After the end of the Civil War in 1865 and during the Reconstruction period that followed, organized regional teams of African American and Latino baseball players formed in Eastern and Mid-Atlantic states. Philadelphian Octavius Catto applied on their behalf for membership in the National Association of Baseball Players. The association voted to exclude any club with a black player. Despite their rejection, the teams continued to develop their own regional leagues. These games drew large crowds across the United States.
On February 13, 1920, former baseball player and manager Andrew “Rube” Foster gathered eight other independent African American team owners to form the official Negro National Baseball League. Rival leagues then formed in Eastern and Southern states. This brought teams to major urban centers and rural towns in the U.S., Canada, and Latin America. The leagues set a high level of professional skill and became centerpieces for economic development in many black communities, including here in Harrisburg.

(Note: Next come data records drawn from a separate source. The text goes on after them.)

Relaxed surfaces of AuTaW2 (P4/nmm)

Miller indices refer to the conventional cell with roughly a = 3.2 Å, c = 13.3 Å. A slab's termination, or an adsorbate's site, needn't be the most stable one. Unless it was free, the lattice is the bulk crystal's, which may come from another functional.

A (001) slab with H added as an adsorbate (Au8HTa8W16), relaxed in r2SCAN with the first 20 atoms held:
33
Lattice="6.5087 0 0 0 6.5087 0 0 0 25.8329" pbc="T T F"
Au 2.441 2.441 6.109
Au 5.695 2.441 6.109
Au 2.441 5.695 6.109
Au 5.695 5.695 6.109
Ta 0.814 0.814 7.74
Ta 4.068 0.814 7.74
Ta 0.814 4.068 7.74
Ta 4.068 4.068 7.74
W 2.441 2.441 9.349
W 5.695 2.441 9.349
W 2.441 5.695 9.349
W 5.695 5.695 9.349
W 0.814 0.814 10.871
W 4.068 0.814 10.871
W 0.814 4.068 10.871
W 4.068 4.068 10.871
W 2.441 2.441 12.462
W 5.695 2.441 12.462
W 2.441 5.695 12.462
W 5.695 5.695 12.462
W 0.806 4.068 13.949
W 4.076 4.068 13.949
W 0.824 0.814 14
W 4.058 0.814 14
Ta 5.695 2.497 15.612
Ta 2.441 2.621 15.591
Ta 2.441 5.515 15.591
Ta 5.695 5.639 15.612
Au 0.872 0.814 17.089
Au 4.009 0.814 17.089
Au 0.732 4.068 17.38
Au 4.149 4.068 17.38
H 2.441 0.814 18.033

A (001) slab with H added as an adsorbate (Au8HTa8W16), relaxed in r2SCAN with the first 20 atoms held:
33
Lattice="6.5087 0 0 0 6.5087 0 0 0 25.8329" pbc="T T F"
Au 2.441 2.441 6.109
Au 5.695 2.441 6.109
Au 2.441 5.695 6.109
Au 5.695 5.695 6.109
Ta 0.814 0.814 7.74
Ta 4.068 0.814 7.74
Ta 0.814 4.068 7.74
Ta 4.068 4.068 7.74
W 2.441 2.441 9.349
W 5.695 2.441 9.349
W 2.441 5.695 9.349
W 5.695 5.695 9.349
W 0.814 0.814 10.871
W 4.068 0.814 10.871
W 0.814 4.068 10.871
W 4.068 4.068 10.871
W 2.441 2.441 12.462
W 5.695 2.441 12.462
W 2.441 5.695 12.462
W 5.695 5.695 12.462
W 4.072 0.818 13.948
W 4.072 4.064 13.948
W 0.807 0.821 14.002
W 0.807 4.061 14.002
Ta 2.586 2.441 15.571
Ta 2.539 5.695 15.595
Ta 5.563 5.695 15.58
Ta 5.592 2.441 15.682
Au 0.831 0.734 17.08
Au 0.831 4.148 17.08
Au 3.975 0.767 17.382
Au 3.975 4.115 17.382
H 0.091 2.441 17.581

A (001) slab with H added as an adsorbate (Au8HTa8W16), relaxed in r2SCAN with the first 20 atoms held:
33
Lattice="6.5087 0 0 0 6.5087 0 0 0 25.8329" pbc="T T F"
Au 2.441 2.441 6.109
Au 5.695 2.441 6.109
Au 2.441 5.695 6.109
Au 5.695 5.695 6.109
Ta 0.814 0.814 7.74
Ta 4.068 0.814 7.74
Ta 0.814 4.068 7.74
Ta 4.068 4.068 7.74
W 2.441 2.441 9.349
W 5.695 2.441 9.349
W 2.441 5.695 9.349
W 5.695 5.695 9.349
W 0.814 0.814 10.871
W 4.068 0.814 10.871
W 0.814 4.068 10.871
W 4.068 4.068 10.871
W 2.441 2.441 12.462
W 5.695 2.441 12.462
W 2.441 5.695 12.462
W 5.695 5.695 12.462
W 0.814 0.814 14.014
W 4.068 0.813 13.975
W 0.813 4.068 13.975
W 4.068 4.068 13.957
Ta 2.501 2.501 15.597
Ta 5.635 2.501 15.598
Ta 2.501 5.635 15.598
Ta 5.635 5.635 15.6
Au 0.814 0.814 17.085
Au 4.067 0.815 17.25
Au 0.815 4.067 17.25
Au 4.067 4.067 17.359
H 0.807 0.807 18.697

Until 1947, when Jackie Robinson signed with the Brooklyn Dodgers, Negro Leagues were the only options for African American and Latino baseball players. Many players on Negro League teams are remembered by baseball historians as equally talented as those playing in the all-white Major Leagues. While Robinson’s signing with the Dodgers marked the beginning of the end of segregation in baseball, it was another 15 years before all Major League teams had even a single black player.
The 100th anniversary of the formation of the Negro National Baseball League is especially important to Harrisburg thanks to the proud history of the Harrisburg Giants. The Giants joined the Eastern Colored League in 1924 with Hall of Fame center fielder Oscar Charleston as playing manager. They played with the Eastern League through 1927.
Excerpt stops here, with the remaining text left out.